WHAT THE EXERCISE ASKS
Copy out each line below that has the word "starting" in it.

+++ RECORDED DATA +++

First-principles data

V2ZnBa2O8 in #14; r²SCAN0; unit-cell parameter a 7.910 Å; cell parameter along the b axis 16.147 Å; lattice constant c 6.124 Å; β 90.45 deg
KH in #225; vdW-DF3-opt2; mean atomic volume 21.9 A^3/atom; vs experiment: volume 23.15 Å³/atom (diffraction)
Hg6Cs2S7 in #102; GGA-PBEsol; mean atomic volume 27.0 A^3/atom; vs experiment: volume 27.62 Å³/atom (215 K, diffraction)
Ta2Rb3AsS11 in #9; r²SCAN+rVV10; crystal cohesive energy 4.30 eV per atom
Ba3P3O10Cl in Pca21; BLYP; mean atomic volume 18.1 A^3/atom; vs experiment: volume 16.64 Å³/atom (293 K, diffraction)
Nd2Te3 in #62; r²SCAN0 (remark: 4f levels left out); computed min. direct gap 1.21 eV; vs experiment: Nd2Te3 (Th3P4 type, I-43d): band gap 0.6 eV
BiTeI in #156; RPBE (remark: it relaxed far from the starting structure; of the electrons alone, at long wavelengths); refractive index 2.68; birefringence δ 1.30
KI in #225, lattice parameters and atomic positions from r2SCAN+rVV10; evGW0; computed bandgap energy 6.87 eV; vs experiment: band gap 6.3 eV (direct)
tetragonal BaO2 in I4/mmm; HSEsol; static relative permittivity 14.0; vs experiment: static permittivity 10.7 (C11, at 2 MHz)
orthorhombic YF3 in #62; PBE+D3; mean atomic volume 12.3 A^3/atom; vs experiment: volume 11.95 Å³/atom (diffraction)
IrNb in #123; RPBE; unit-cell parameter a 2.886 Å; lattice constant c 3.907 Å; vs experiment: a = 2.848, c = 3.859 Å (diffraction)
MgCu2-type Pt2Ce; BLYP; formation energy per atom -1.09 eV per atom
mullite-type PbAlO4B; r²SCAN+D3; second-order elastic constant C33 161 GPa; second-order elastic constant C44 97.1 GPa; second-order elastic constant C66 63.3 GPa
SmCsGeSe4 in #19; PBE0; unit-cell parameter a 6.836 Å; cell parameter along the b axis 7.133 Å; lattice constant c 18.684 Å; vs experiment: a = 6.707, b = 7.067, c = 18.334 Å (298 K, diffraction, on the paper's own axes)
Fe5Tb3O12 in #230; optB88-vdW (remark: 4f levels left out); computed min. direct gap 0.70 eV
Fe2P in P-62m; BLYP; unit-cell parameter a 5.891 Å; lattice constant c 3.500 Å; vs experiment: a = 5.865, c = 3.456 Å (Fe2P type)
kesterite-type ZnCu2GeS4; LAK; mean atomic volume 19.5 A^3/atom
CoB in #62; vdW-DF2; unit-cell parameter a 5.352 Å; cell parameter along the b axis 3.080 Å; lattice constant c 3.959 Å; vs experiment: a = 5.25, b = 3.042, c = 3.956 Å (powder X-ray diffraction, on the paper's own axes)
Ba3V2O8 in R-3m; HSEsol (remark: without LO-TO splitting); highest phonon wavenumber at q = 0 (without LO–TO splitting) 912 cm-1
Sn3Zr5 in #193; HSE06+D3; mean atomic volume 21.4 A^3/atom
phenacite (Be2SiO4); PET-MAD, Reuss's bound at 300 K, on a structure that the potential relaxed and DFT didn't; bulk elastic modulus 176 GPa; vs experiment: bulk modulus 201 GPa (phenakite, single crystal, isothermal, single-crystal XRD compression)
Sr2YbNbO6 in P21/c; GGA-PBE; computed bandgap energy 0.00 eV
paraelectric SbSI; optB88-vdW; formation energy per atom -0.36 eV per atom; vs experiment: SbSI (phase not stated): formation enthalpy -25.4 kcal/mol (vapour pressure measurement)
OsGe2 in #12; HSEsol; mean atomic volume 15.2 A^3/atom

Formula; Symmetry; Method; Permittivity at 633 nm (ε1); Permittivity at 633 nm (ε2)
Ca2Pt6BP; Pmmn; DFT-r2SCAN; -2.1; 16
intermetallic SrNi2In5; Immm; DFT-r2SCAN; -4.8; 17
intermetallic PtPb4; P4/nbm; DFT-r2SCAN; -15; 19
Y2PdSi3; P6/mmm; DFT-r2SCAN; 7.2; 24
Pt5SnGe; P4/mmm; DFT-r2SCAN; -2.8; 32
intermetallic La2YPt9; R-3m; DFT-r2SCAN; -4.5; 24
YSc2Al2; Cmcm; DFT-r2SCAN; -0.35; 26
intermetallic MnPt6Zn; P4/mmm; DFT-r2SCAN; -4.9; 24
BaSrInGa; Amm2; DFT-r2SCAN; 0.99; 15
intermetallic YSc3Cu4; P4/mmm; DFT-r2SCAN; -2.4; 8.3
intermetallic Sr3In4Sn4; Immm; DFT-r2SCAN; -5.3; 23
ordered W0.5Mo0.5; P4/nmm; DFT-r2SCAN; 5.0; 30
yttrium silver silicide (Y2Ag2Si3); Cmcm; DFT-r2SCAN; 7.3; 22
intermetallic TiRuRhIr; Pmmm; DFT-r2SCAN; 4.5; 38
intermetallic Pd5Cu2Ag5; C2/m; DFT-r2SCAN; -6.6; 16
intermetallic CoRh3; P63/mmc; DFT-r2SCAN; -24; 37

Y5As3 (P63/mcm) was studied in r2SCAN, where its K_0 equals 80 GPa. Within r2SCAN, MgSnSb2 (I-42d) (temperature: 300) is found to have a κ_L along the highest-κ direction at 300 K (r2SCAN, BTE) of 9.99 W/(m·K), a r2SCAN-BTE orientationally averaged lattice thermal conductivity at 300 K in the isotopically pure limit of 9.87 W/(m·K), a proportion of heat-carrying phonon scattering due to four-phonon interactions in an r2SCAN BTE calculation at 300 K of 17.1 %, a Λ_50 at 300 K (phonon BTE, r2SCAN) of 433.9 nm, a κ_ph,a (300 K, r2SCAN BTE) of 9.58 W/(m·K) and a r2SCAN lattice thermal conductivity κ_L in the b direction at 300 K from the phonon Boltzmann equation of 9.58 W/(m·K). CoNi₂Sb₃ (R3̄c) was studied in LDA, where its shear modulus G equals 68 GPa and its Young's modulus E equals 176 GPa. Within PBEsol, PdAuTlPb (P3m1) is found to have a total magnetic moment per atom of 0.00 Bohr magnetons per atom. Within r2SCAN, CrV₇O₁₂ (R3) is found to have a density of 5.04 g/cc, a signed distance to the hull of all other phases (positive above) of 8 meV/atom, an E_coh per atom of 6.13 eV atom⁻¹ and a D(E_F) of 0.50 per eV per atom. Ba₃CaMg₅Bi₆ (P31m) was studied in r²SCANh, where its theoretical direct gap E_g^dir equals 1.48 eV, its density equals 5.73 g/cc and its signed distance to the hull of all other phases (positive above) equals 21 meV/atom. Within r2SCAN, a MgHf₂N₃(001) slab (Immm) is found to have a surface energy σ of 1.52 J/m2. Within r2SCAN, a Cu₂BeSiSe₄(102) slab (I4̄2m) is found to have a surface energy σ of 0.44 J/m2. a CdTeSe(201) slab (P2₁3) was studied in r2SCAN, where its surface energy σ equals 0.29 J/m2. Within HSE06, Mg₂Cd₂SeS₃ (R3m) is found to have a theoretical band-gap energy of 2.21 eV. Zn₄Ta₂O₉ (P3̄c1) was studied in r²SCANh, where its ΔE_f equals -2.33 eV atom⁻¹. Within r2SCAN, the (011) surface of YTa2O5N (Pc) is found to have a surface energy σ of 1.52 J/m2.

First-principles data

PBE0 gives trigonal Pb2SnSeTe2 in P-3m1, #164 (uniaxial strain ∥ [11-20]: -1.2%) a theoretical band gap of 0.90 eV.
r²SCAN gives delafossite CuInO2 in R-3m (+1% biaxial strain in the (10-10) plane) a theoretical band gap of 0.57 eV.
LAK predicts that orthorhombic AlGaInSb3 in Imm2, #44 (+2% (100) biaxial strain, out-of-plane dimension fixed) has a theoretical band gap of 0.53 eV.
GGA-PBEsol gives trigonal GaSc2N3 in P-3m1, #164 (-2.25% (0001) biaxial strain, out-of-plane dimension fixed) a theoretical band gap of 0.75 eV.
GGA-PBEsol gives Sc5AlN6 in C2/m (+1.5% uniaxial strain along [100]) (remark: doubtful: the gap is so narrow that the bands may be crossed or inverted) a theoretical band gap of 0.05 eV.
HSE06@PBE predicts that monoclinic HfCl4 (hafnium tetrachloride) in P2/c, #13 (uniaxial strain ∥ [001]: -0.5%) has a theoretical band gap of 5.38 eV.
GW (G0W0@PBEsol) predicts that h-BN in P63/mmc (+2.4% biaxial strain in the (0001) plane, other dimensions held) has a theoretical band gap of 4.80 eV. Experiment gives unstrained BN (hexagonal, P63/mmc) a band gap of 6.4 eV (approximate).
HSE06@PBE predicts that trigonal Al7GaN8 in P3m1, #156 has a theoretical band gap of 4.70 eV.
HSE06@PBE gives tetragonal LiNaI6O16 in P-4, #81 ((100) in-plane biaxial strain of +1.6%) (remark: doubtful: the cells may differ in a second way, such as a distortion that only some of them made, so their differences needn't come from the stated change) a theoretical band gap of 4.33 eV.
PBE0 predicts that GaAlN2 in P3m1 has a theoretical band gap of 4.92 eV.
GGA-PBE predicts that a 2D form of InS (indium monosulfide) (uniaxial ΔL/L0 = -0.8% along the in-plane direction orthogonal to a shortest lattice vector) has a theoretical band gap of 1.75 eV.
HSE06@PBE predicts that vacancy-ordered double perovskite Rb2SeBr6 has a theoretical band gap of 2.50 eV.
Calculated properties

monoclinic Ga2O3, vacancy-hydrogen pair (Va(O)–H(i)), 3-coordinate O site, mean O–Ga bond length 1.91 Å, spin-only moments 0 μB (charge +3) and 1 μB (charge +2), charge +3 in a higher-lying local minimum by HSE06 (remark: it has rearranged away from the named sites; one charge is never the lowest (negative U); the pair isn't bound at some charges; such energies were too low in their lab check) → vertical photoionization energy for electron emission from charge state +2 3.75 eV
InGaZnO4 in P2/m, manganese substitutional on gallium, ordered cations, spin moment of 4 μB in the 0 charge state and 5 μB in the -1 charge state by HSE06 (remark: such energies were too low in their lab check) → vertical photoionization energy for electron emission from charge state -1 1.58 eV, vertical emission energy for radiative hole capture at charge state -1 1.44 eV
DFT results

SiH3CH3_ads on copper (111) / rev-vdW-DF2 / minimum adsorbate–surface Si–Cu distance 2.46 angstrom / minimum adsorbate–surface H–Cu distance 1.63 angstrom / C–H bond length in the adsorbate 1.10 angstrom / C–Si bond length in the adsorbate 1.88 angstrom / longest Si-H bond length in the adsorbate 1.65 angstrom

Calculated properties

Sr2Ru2GeN (space group Immm)
functional: derived from the RPA on formation and cohesion (on PBEsol's orbitals)
formation energy per N atom by the RPA: -2.34 eV

LiCaN (space group Pnma)
functional: derived from the RPA on formation and cohesion (on PBEsol's orbitals)
formation energy per N atom by the RPA: -2.09 eV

{"formula": "KCu2S2", "sg": "Pnnm", "xc": "DFT-r2SCAN", "lowest plasma energy Ep over electric-field directions [eV]": 0.87, "solar absorptance αs (flat surface) [%]": 75, "ωp,mid/ωp,max (principal values)": 0.48}
{"formula": "Hg4BClF3", "sg": "P1", "xc": "r2SCAN+rVV10", "lowest plasma energy Ep over electric-field directions [eV]": 0.27, "solar absorptance αs (flat surface) [%]": 57, "−ε′/ε″ (633 nm)": 2.47, "reflectivity at 633 nm [%]": 41}
{"formula": "Y6B7F6", "sg": "Amm2", "xc": "r2SCAN+rVV10", "lowest plasma energy Ep over electric-field directions [eV]": 0.77, "solar absorptance αs (flat surface) [%]": 60, "−ε′/ε″ (633 nm)": 0.00, "reflectivity at 633 nm [%]": 23, "daylight transmittance at a film thickness of 10 nm [%]": 65, "difference in %R between polarizations (λ = 633 nm) [points]": 8}
{"formula": "K5Bi4", "sg": "C2/m", "xc": "r2SCAN+rVV10", "lowest plasma energy Ep over electric-field directions [eV]": 0.52, "solar absorptance αs (flat surface) [%]": 72, "−ε′/ε″ (555 nm)": 0.00, "reflectivity at 555 nm [%]": 27, "daylight transmittance at a film thickness of 10 nm [%]": 51, "difference in %R between polarizations (λ = 555 nm) [points]": 28}
{"formula": "OsO2Cl", "sg": "P4/mmm", "case": "wavelength: 633, thickness: 20", "xc": "DFT-PBEsol", "lowest plasma energy Ep over electric-field directions [eV]": 6.51, "reflectivity at 633 nm [%]": 75, "−ε′/ε″ (633 nm)": 2.85, "CIELAB L*": 88, "a* (+ red, − green)": -2, "CIE b*": 8}
{"formula": "tantalum tetratelluride (TaTe4)", "sg": "P4/mcc", "xc": "r2SCAN+rVV10", "lowest plasma energy Ep over electric-field directions [eV]": 2.01, "solar absorptance αs (flat surface) [%]": 56, "−ε′/ε″ (633 nm)": 0.00, "reflectivity at 633 nm [%]": 44, "daylight transmittance at a film thickness of 10 nm [%]": 26, "difference in %R between polarizations (λ = 633 nm) [points]": 18}
{"formula": "ZrRuRhCu", "sg": "F-43m", "case": "wavelength: 633, thickness: 10", "xc": "DFT-r2SCAN", "lowest plasma energy Ep over electric-field directions [eV]": 4.41, "reflectivity at 633 nm [%]": 55, "−ε′/ε″ (633 nm)": 0.15, "CIELAB L*": 76, "a* (+ red, − green)": 3, "CIE b*": -4}
{"formula": "Li3Pd2Bi2", "sg": "P-4m2", "xc": "DFT-r2SCAN", "lowest plasma energy Ep over electric-field directions [eV]": 5.65, "solar absorptance αs (flat surface) [%]": 30, "−ε′/ε″ (633 nm)": 3.08, "reflectivity at 633 nm [%]": 81, "daylight transmittance at a film thickness of 10 nm [%]": 77}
Simulation summary

1. trigonal NaCaLaF6 (space group P3), neutral missing fluorine atom (next to 1 Ca, 8 F, 2 La and 1 Na), 27-atom supercell, referenced to the pure elements: r²SCAN+rVV10 defect formation enthalpy ΔH_f 6.92 eV
2. orthorhombic SrAg2GaSn (space group Imm2), neutral gallium self-interstitial, 25-atom supercell, referenced to the pure elements: rev-vdW-DF2 (remark: doubtful: it includes the strain energy of another functional's geometry) defect formation enthalpy ΔH_f 1.29 eV
3. tetragonal CaHf4Zn5(101) surface (space group P4/mmm), 13.0 Å thick film: r2SCAN E_surf 1.81 J/m2
4. tetragonal Ca5Pd4Ag(110) surface (space group P4/mmm), 9.9 Å thick film: r²SCAN+SOC DOS within ~0.2 eV of E_F 0.335 states/eV per atom
5. ZrTa4C5 (space group I4/mmm): HSE06 (remark: doubtful: it includes the strain energy of another functional's geometry) E_form -0.80 eV per atom
6. monoclinic Fe4Pt2Pd3(100) surface (space group C2/m), 16.0 Å thick film: r2SCAN mean nearest-neighbour distance 2.601 Å, slab thickness d between the centres of the outermost atoms 14.89 Å, smallest interatomic separation 2.518 Å
7. Co4N (space group Pm-3m), Fe substituting for Co (12-fold site), 1 in 32: OFR2 DOS within ~0.4 eV of E_F 0.992 states/eV per atom, spin polarization ratio near the Fermi energy -71.42 %, M_tot per cell 51.75 μB, largest local spin magnetic moment μ_spin 3.099 μB
8. SrCaAg2As2 (space group P-3m1), neutral As-on-Ag antisite, 24-atom cell, from the pure elements: r2SCAN defect formation enthalpy ΔH_f 0.93 eV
At the ωB97X-D3(BJ) level, gaseous GeCl3(NiPr2) (name: trichloro(diisopropylamino)germane) shows a net Hirshfeld charge on the Ge atom of 0.45 e, a lowest Cl Hirshfeld atomic charge of -0.15 e, a most positive Hirshfeld charge on a single Cl atom of -0.13 e and a Hirshfeld charge on the diisopropylamido ligand of -0.05 e.
At the r²SCAN+rVV10 level, Ru(acac)3 adsorbed on β-Si3N4(0001) with 6.0 F and 6.0 NH per nm² (associative (non-dissociative) adsorption at 0.67 nm⁻²) shows a net QTAIM charge of the adsorbate of 0.05 e, a vacuum energy level shift on adsorption of -0.50 eV and an absolute value of the Hirshfeld magnetic moment on the adsorbate of 0.98 Bohr magnetons.
According to harmonic transition-state theory on optB88-vdW//rev-vdW-DF2, the reaction Ru(dmbd)(CO)* → Ru(dmbd)* + CO* on Ru(10-15) (dmbd: 2,3-dimethylbutadiene) (remark: the same calculation in rev-vdW-DF2 missed its lab check on barriers) has a log10 k_f(200 °C) in s⁻¹ of 10.8, a log10 k_f(300 °C) in s⁻¹ of 11.3, a log10 k_f(400 °C) in s⁻¹ of 11.7 and a log10 k_b (s⁻¹ per site, unit coverages) at 300 °C of 10.6.
According to r²SCAN+rVV10, a free-standing (100) film of 2 cation layers cut from non-polar orthorhombic (Pbcn) ZrO2 (indexed on a 5.0 × 5.6 × 5.2 Å cell, bare) (remark: not checked against measurements; the Pbcn crystal isn't quite a minimum; the film left that phase as it relaxed, and what it became depends on the search) has a mean cation Bader charge Q_B in cation layer 1 from the surface, averaged over the upper and lower faces of 2.62 e.
According to PBE0-D3(BJ), the gas-phase reaction SnBr → Sn + Br (remark: spin-orbit coupling is treated only roughly) has a Sn-Br internuclear distance to the outgoing ligand in the undissociated reactant of 2.514 Å, a Wiberg-Mayer bond order to the leaving group (total) of 1.10, a relaxed force constant of the breaking bond of 167 N/m, a sum of Bader atomic charges over the leaving ligand in the reactant of -0.56 e and a D_e to unrelaxed fragments of 347 kJ/mol.
According to transition-state theory on r²SCAN+rVV10, the reaction HfI4 → HfI3* + I* on clean Co(0001) surface (lateral cell area 0.84 nm², under 10 Pa of gas) (remark: this method missed its lab check on sticking probabilities) has an Arrhenius activation energy of the surface reaction starting from the adsorbed state at 250 °C of 0.36 eV, a log₁₀ of the Arrhenius prefactor for the surface reaction starting from the adsorbed state, in s⁻¹, at 250 °C of 12.1, a log10 of the rate constant from the adsorbed state in s⁻¹ at 250 °C of 8.7, a log10(k_−1/s⁻¹) for the reverse step at 250 °C of 9.7 and a log10 of the gross forward rate per site in s⁻¹ at 250 °C, not corrected for the reverse reaction of 3.9.
At the r²SCAN+rVV10//rev-vdW-DF2 level, CH(ads) on (Co,Si)-terminated CoSi(100) (Si precoverage = 16.2 atoms/nm²) (surface cell area 1.17 nm²) (remark: the same calculation in rev-vdW-DF2 missed its lab check on clean surfaces; the surface itself rearranges; the layer rearranges into a lower form than its reference; the layer is metastable; the slab's lower magnetic state isn't used) shows a formation energy relative to CH4(g) and H2(g) of -0.10 eV and a change in E_ads with respect to the pristine surface (positive = less strongly bound) of -1.34 eV.
According to ωB97M-V//ωB97X-D3(BJ), gaseous CoI3⁻ (anion of: cobalt triiodide) has a ground-state multiplicity of 4.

+++

OUTPUT
BiTeI in #156; RPBE (remark: it relaxed far from the starting structure; of the electrons alone, at long wavelengths); refractive index 2.68; birefringence δ 1.30
According to transition-state theory on r²SCAN+rVV10, the reaction HfI4 → HfI3* + I* on clean Co(0001) surface (lateral cell area 0.84 nm², under 10 Pa of gas) (remark: this method missed its lab check on sticking probabilities) has an Arrhenius activation energy of the surface reaction starting from the adsorbed state at 250 °C of 0.36 eV, a log₁₀ of the Arrhenius prefactor for the surface reaction starting from the adsorbed state, in s⁻¹, at 250 °C of 12.1, a log10 of the rate constant from the adsorbed state in s⁻¹ at 250 °C of 8.7, a log10(k_−1/s⁻¹) for the reverse step at 250 °C of 9.7 and a log10 of the gross forward rate per site in s⁻¹ at 250 °C, not corrected for the reverse reaction of 3.9.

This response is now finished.